French runners swept the women’s podium, and only the race winner came in under 24 hours. Maryline Nakache finished in 23:37, outpacing countrywomen Fiona Porte and Flavie Bruyneel. Porte and Bruyneel finished in 24:08 and 24:26.

Maryline Nakache - 2023 TDS champion

Maryline Nakache would go on to win the 2023 TDS. Photo: UTMB

Professional cyclist-turned-ultrarunner Christian Meier (Canada) gained the men’s lead near 90k and pushed ahead toward a 19:36 winning time. Simen Wästlund (Sweden) chased to second in 19:57, and Yannick Noël (France) was third in 20:18.

Full results.

Christian Meier - 2023 TDS champion

Christian Meier on his way to winning the 2023 TDS. Photo: UTMB

OCC – Chamonix, France

Weather was better here than for the day prior TDS, but a rock slide still forced a slight reroute on the roughly 55k mountain track from Switzerland to France.

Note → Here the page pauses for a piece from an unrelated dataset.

"46 σ, 50 π, 24 δ, 4 φ", "spin": 2, "S²": 2.01, "highest_filled_level_eV": -4.64, "dipole_D": 2.59, "spin_in_other_methods": {"Hartree–Fock": 4}, "next_configuration_eV": 0.1, "starts_tried": 19}, {"distance_Å": 1.3, "screening": 0.00172, "electrons": "46 σ, 50 π, 24 δ, 4 φ", "spin": 2, "S²": 2.01, "highest_filled_level_eV": -4.33, "dipole_D": 1.59, "spin_in_other_methods": {"Hartree–Fock": 4}, "next_configuration_eV": 0.04, "starts_tried": 18}, {"distance_Å": 1.4, "screening": 0.00118, "electrons": "45 σ, 51 π, 24 δ, 4 φ", "spin": 2, "S²": 2.02, "highest_filled_level_eV": -4.01, "dipole_D": 0.86, "spin_in_other_methods": {"MP2": 0, "CCSD(T)": 0}, "next_configuration_eV": 0.13, "starts_tried": 19}, {"distance_Å": 1.5, "screening": 0.000799, "electrons": "45 σ, 51 π, 24 δ, 4 φ", "spin": 2, "S²": 2.02, "highest_filled_level_eV": -4.25, "dipole_D": 0.36, "spin_in_other_methods": {"MP2": 0, "CCSD(T)": 0}, "next_configuration_eV": 0.25, "starts_tried": 17}, {"distance_Å": 1.6, "screening": 0.000532, "electrons": "45 σ, 51 π, 24 δ, 4 φ", "spin": 2, "S²": 2.03, "highest_filled_level_eV": -4.42, "dipole_D": -0.07, "spin_in_other_methods": {"ωB97M-V": 0, "Hartree–Fock": 4, "MP2": 0, "CCSD(T)": 0}, "next_configuration_eV": 0.23, "starts_tried": 18}, {"distance_Å": 1.8, "screening": 0.000207, "electrons": "45 σ, 51 π, 24 δ, 4 φ", "spin": 2, "S²": 2.03, "highest_filled_level_eV": -4.5, "dipole_D": -0.84, "next_configuration_eV": 0.04, "starts_tried": 20}, {"distance_Å": 2.0, "screening": 3e-05, "electrons": "45 σ, 52 π, 23 δ, 4 φ", "spin": 2, "S²": 2.01, "highest_filled_level_eV": -4.57, 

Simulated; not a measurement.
{"material": "amorphous Ta₆₇Hf₁₈Si₁₅ oxide", "family": "amorphous high-κ oxides", "design": {"base": "Ta", "second": "Si", "second_percent": 15, "third": "Hf", "third_percent": 18, "fourth": null, "fourth_percent": 0, "nitrogen": 0}, "nominal_atomic_percent": {"Hf": 5.4, "O": 70.01, "Si": 4.5, "Ta": 20.09}, "method": "One cell of this glass, which learned potentials quenched from the melt and DFT then relaxed. One cell's values scatter about the glass's. Springs kept the hot anions from pairing. So fast a quench leaves more disorder than a real glass has, and the composition may really crystallise or unmix. VASP then calculated the cells in r²SCAN+rVV10 at one k-point, without spin. A cell counts as relaxed if no force is over 0.15 eV/Å. A learned potential proposes how the ions follow a strain or a field, and directions in which it slides are pinned. That can leave one cell's modulus a fifth too high. The moduli are Voigt's averages, an upper bound. Neighbours are counted within 1.32 times the cation's usual distance to its three nearest anions, and their means are over the cations. The mean bond length averages each kind of bond's median. The formation energy is from the elements' crystals and molecules, whose runs had their own cutoff and k-meshes, with no correction. The electrons' responses are plain r²SCAN's. The spectrum is of independent electrons on a finer mesh, with the empty bands raised by HSE06's shift. Tauc's line is fitted where α is 30,000 to 200,000 per cm, and no gap is given where it ends well below the cells' lowest transitions. The index is at 633 nm, from ε∞ in a finite field, with that spectrum's dispersion.", "check_against_measurements": {"summary": "Against measurements on dense films and bulk glasses of oxides and oxynitrides, this method's mean error, and its root-mean-square error in a change, were: density 1% low and 5% (45 cases); Young's modulus 18% low and 21% (29 cases); index 1% high and 3% (34 cases); dielectric constant κ 3% low and 37% (76 cases); Tauc gap 13% low and 23% (31 cases, and 1 with no value). Over amorphous materials of all sorts, they were 1% high and 2% for 50 bond lengths, and 1% high and 13% for 53 coordination numbers. No formation energy or thermal conductivity was compared.", "properties": {"density": {"bar": "met", "least_change_taken_as_resolved": "12%"}, "Young's modulus": {"bar": "missed, with an error in a change of 21% (23% among films), against a bar of 11% and 64% for predicting no change", "least_change_taken_as_resolved": "26%"}, "refractive index": {"bar": "missed, with an error in a change of 4.1% among films, against a bar of 3.5% and 19% for predicting no change", "least_change_taken_as_resolved": "7%"}, "dielectric constant κ": {"bar": "missed, with an error in a change of 37% (45% among films), against a bar of 15% and 90% for predicting no change", "least_change_taken_as_resolved": "57%"}, "Tauc gap": {"bar": "missed, with an error in a change of 23%, against a bar of 9% and 39% for predicting no change", "least_change_taken_as_resolved": "26%"}, "mean bond length": {"bar": "missed, with an error in a change of 2.7% among films, against a bar of 2% and 22% for predicting no change", "least_change_taken_as_resolved": "4%"}, "mean coordination number": {"bar": "missed, with an error in a change of 13% (15% among films), against a bar of 10% and 69% for predicting no change", "least_change_taken_as_resolved": "17%"}}}, "atoms_in_the_cell": {"Hf": 5, "O": 70, "Si": 5, "Ta": 20}, "density_g_per_cm3": 7.099, "youngs_modulus_gpa": 92.725, "mean_coordination": 5.267, "mean_bond_length_angstrom": 1.932, "formation_energy_ev_per_atom": -3.128, "static_dielectric_constant": 15.648, "refractive_index": 2.02, "tauc_gap_ev": 4.746, "bulk_modulus_gpa": 68.545, "shear_modulus_gpa": 36.376, "electronic_dielectric_constant": 3.934, "hse06_gap_between_levels_at_gamma_ev": 4.646, "failures": [], "structure_from_the_learned_potential": {"cubic_cell_side_angstrom": 11.059, "positions_angstrom": {"Hf": [[3.9, 6.936, 7.264], [8.072, 7.614, 1.367], [9.472, 6.467, 9.658], [2.719, 10.989, 0.466], [9.804, 4.914, 2.105]], "O": [[4.148, 10.697, 6.84], [5.612, 6.497, 8.494], [5.535, 1.905, 5.546], [8.371, 10.279, 5.843], [8.135, 5.418, 8.639], [5.227, 10.454, 4.211], [1.19, 9.691, 1.308], [5.374, 6.633, 3.033], [10.934, 0.795, 5.501], [6.006, 3.821, 7.359], [2.24, 9.555, 10.051], [8.076, 1.344, 9.812], [4.468, 8.692, 8.334], [3.483, 5.03, 7.089], [6.605, 10.099, 9.247], [3.054, 7.16, 1.659], [10.437, 7.951, 8.705], [6.03, 1.546, 2.865], [0.909, 5.36, 5.935], [2.826, 7.822, 5.815], [10.764, 5.011, 9.235], [6.223, 4.223, 4.073], [3.949, 10.03, 1.755], [7.706, 7.82, 4.872], [8.22, 6.279, 2.954], [3.171, 2.324, 6.612], [0.331, 6.22, 2.337], [10.606, 3.429, 1.084], [3.482, 4.258, 4.437], [7.605, 7.983, 7.648], [7.95, 5.203, 5.79], [2.014, 3.586, 0.27], [10.117, 10.888, 10.488], [3.379, 1.676, 3.907], [0.794, 7.484, 10.96], [4.23, 0.004, 10.0], [3.586, 1.65, 0.932], [10.009, 4.466, 4.071], [9.379, 6.185, 0.561], [8.171, 3.59, 2.085], [6.728, 8.972, 2.186], [5.173, 8.006, 10.853], [4.539, 3.984, 1.9], [2.158, 0.828, 8.517], [8.669, 1.744, 4.386], [7.893, 7.857, 10.337], [5.709, 2.578, 10.694], [9.659, 8.99, 1.592], [4.233, 5.258, 10.836], [1.354, 2.556, 2.661], [5.709, 1.369, 8.153], [8.876, 0.692, 1.719], [2.261, 10.804, 4.97], [1.293, 8.466, 3.647], [3.585, 2.93, 9.233], [0.072, 0.297, 3.017], [9.794, 6.756, 6.365], [1.364, 3.367, 7.951], [2.314, 6.866, 8.574], [1.045, 2.902, 5.146], [1.747, 9.352, 7.62], [0.963, 1.099, 0.593], [10.033, 3.596, 7.109], [10.708, 8.991, 5.834], [9.699, 0.394, 7.933], [6.327, 0.133, 0.682], [7.85, 2.046, 6.815], [5.655, 6.429, 5.923], [6.662, 6.195, 0.88], [10.484, 2.337, 9.441]], "Si": [[2.611, 2.307, 8.142], [9.614, 0.956, 9.441], [10.887, 3.595, 8.519], [0.965, 2.684, 1.094], [6.285, 2.275, 6.975]], "Ta": [[1.179, 8.132, 9.211], [10.07, 4.993, 5.804], [3.291, 10.279, 8.492], [10.499, 10.648, 1.319], [4.21, 0.523, 5.236], [1.211, 1.347, 4.126], [4.867, 6.537, 0.964], [1.31, 7.69, 1.81], [8.79, 8.389, 6.213], [1.457, 9.038, 5.405], [6.315, 8.309, 9.28], [6.689, 6.151, 4.21], [6.249, 0.931, 9.965], [2.344, 4.111, 5.93], [6.807, 5.485, 7.342], [5.656, 10.46, 2.253], [4.767, 3.204, 3.504], [7.937, 1.927, 2.725], [3.921, 3.321, 0.002], [9.196, 0.844, 6.139]]}}, "structure_relaxed_by_dft": {"cubic_cell_side_angstrom": 11.052, "positions_angstrom": {"Hf": [[3.895, 6.932, 7.28], [8.053, 7.598, 1.372], [9.473, 6.487, 9.661], [2.728, 11.007, 0.488], [9.787, 4.917, 2.105]], "O": [[4.136, 10.736, 6.851], [5.586, 6.482, 8.507], [5.552, 1.906, 5.576], [8.382, 10.254, 5.87], [8.131, 5.414, 8.66], [5.256, 10.451, 4.223], [1.215, 9.681, 1.306], [5.385, 6.629, 3.027], [10.94, 0.748, 5.482], [6.004, 3.824, 7.383], [2.219, 9.579, 10.045], [8.09, 1.332, 9.819], [4.476, 8.706, 8.33], [3.47, 5.034, 7.039], [6.587, 10.082, 9.322], [3.042, 7.108, 1.617], [10.396, 7.993, 8.673], [5.977, 1.584, 2.875], [0.882, 5.386, 5.902], [2.857, 7.84, 5.817], [10.756, 5.02, 9.237], [6.164, 4.217, 4.035], [3.944, 10.0, 1.749], [7.733, 7.79, 4.898], [8.2, 6.259, 2.953], [3.146, 2.334, 6.558], [0.324, 6.222, 2.341], [10.602, 3.44, 1.086], [3.42, 4.249, 4.361], [7.575, 7.958, 7.671], [7.917, 5.161, 5.765], [2.008, 3.551, 0.211], [10.127, 10.856, 10.476], [3.381, 1.669, 3.892], [0.746, 7.498, 10.935], [4.225, 0.029, 10.013], [3.611, 1.677, 0.993], [9.979, 4.456, 4.067], [9.377, 6.187, 0.568], [8.154, 3.589, 2.084], [6.733, 8.974, 2.186], [5.178, 7.956, 10.871], [4.517, 4.138, 1.835], [2.162, 0.845, 8.507], [8.635, 1.711, 4.37], [7.889, 7.838, 10.348], [5.714, 2.587, 10.701], [9.657, 8.968, 1.604], [4.239, 5.244, 10.726], [1.379, 2.569, 2.653], [5.732, 1.364, 8.176], [8.923, 0.72, 1.712], [2.282, 10.806, 4.961], [1.335, 8.457, 3.634], [3.617, 2.928, 9.176], [0.112, 0.281, 3.013], [9.74, 6.687, 6.462], [1.368, 3.385, 7.94], [2.298, 6.886, 8.564], [0.996, 2.917, 5.133], [1.735, 9.378, 7.606], [0.96, 1.096, 0.592], [10.029, 3.565, 7.124], [10.715, 8.912, 5.809], [9.726, 0.4, 7.929], [6.356, 0.197, 0.749], [7.869, 2.055, 6.823], [5.659, 6.441, 5.937], [6.668, 6.138, 0.861], [10.504, 2.336, 9.465]], "Si": [[2.612, 2.319, 8.102], [9.632, 0.952, 9.442], [10.891, 3.594, 8.535], [0.964, 2.685, 1.089], [6.303, 2.279, 6.998]], "Ta": [[1.151, 8.16, 9.191], [10.039, 4.956, 5.815], [3.29, 10.285, 8.496], [10.501, 10.626, 1.32], [4.232, 0.554, 5.24], [1.226, 1.352, 4.123], [4.866, 6.44, 0.975], [1.313, 7.681, 1.797], [8.806, 8.364, 6.255], [1.479, 9.038, 5.393], [6.295, 8.277, 9.301], [6.686, 6.142, 4.231], [6.261, 0.915, 9.989], [2.313, 4.131, 5.886], [6.812, 5.486, 7.358], [5.636, 10.45, 2.278], [4.721, 3.227, 3.401], [7.907, 1.921, 2.704], [3.927, 3.33, 11.004], [9.202, 0.836, 6.134]]}}, "run_times": ["melt and quench on the learned potential PET-MAD-S 1.6 (with VASP's single points, to correct its pressure), 6 runs (97 to 100 atoms): 6,033 to 11,627 s each on 4 vCPUs (AMD EPYC).", "r²SCAN+rVV10 relaxation in VASP, 6 runs (97 to 100 atoms): 352 to 1,054 s each on 16 vCPUs (AMD EPYC, Intel Xeon).", "r²SCAN response to a field in VASP, 4 runs (100 atoms): 1,323 to 2,831 s each on 16 vCPUs (AMD EPYC, Intel Xeon).", "r²SCAN response to a field in VASP (again, by damped steps, as the Born charges had missed their sum rule) (100 atoms): 3,923 s on 16 vCPUs (AMD EPYC).", "r²SCAN+rVV10 force constants in VASP, 4 runs (100 atoms): 520 to 1,128 s each on 16 vCPUs (AMD EPYC, Intel Xeon).", "r²SCAN+rVV10 elastic constants in VASP, 5 runs (97 to 100 atoms): 737 to 1,264 s each on 16 vCPUs (AMD EPYC, Intel Xeon).", "HSE06 levels in VASP, 4 runs (100 atoms): 171 to 410 s each on 16 vCPUs (AMD EPYC, Intel Xeon).", "r²SCAN optical spectrum in VASP, 4 runs (100 atoms): 590 to 968 s each on 16 vCPUs (AMD EPYC, Intel Xeon).", "r²SCAN+rVV10 elastic constants in VASP, with no result: 793 s on 16 vCPUs (AMD EPYC)."]}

Fifth a year ago, Toni McCann (South Africa) ruled the women’s race with a 5:18 finish. She was eight minutes better than everyone else. The 2022 UTMB winner Katie Schide (U.S.) stepped down in distance and held off Miao Yao (China) for runner-up honors. The two finished in 5:26 and 5:27, and only 42 seconds apart.

2023 OCC womens podium - Toni McCann - Katie Schide - Miao Yao

The 2023 OCC women’s podium (l-to-r): 2. Katie Schide, 1. Toni McCann, and 3. Miao Yao. Photo: UTMB

For the men, already a two-time world champion, Stian Angermund (Norway) again delivered on the big stage. It was close, but Angermund finished in 4:42. Second-place Francesco Puppi (Italy) edged out Antonio Martínez (Spain) late, and the two finished in 4:44 and 4:45.

Full results.

Stian Angermund - 2023 OCC champion

Stian Angermund with his son after winning the 2023 OCC. Photo: UTMB

CCC – Chamonix, France

Over 2,200 runners started the race and went for 101k (63 miles) with 6,100 meters (20,000 feet) of elevation gain.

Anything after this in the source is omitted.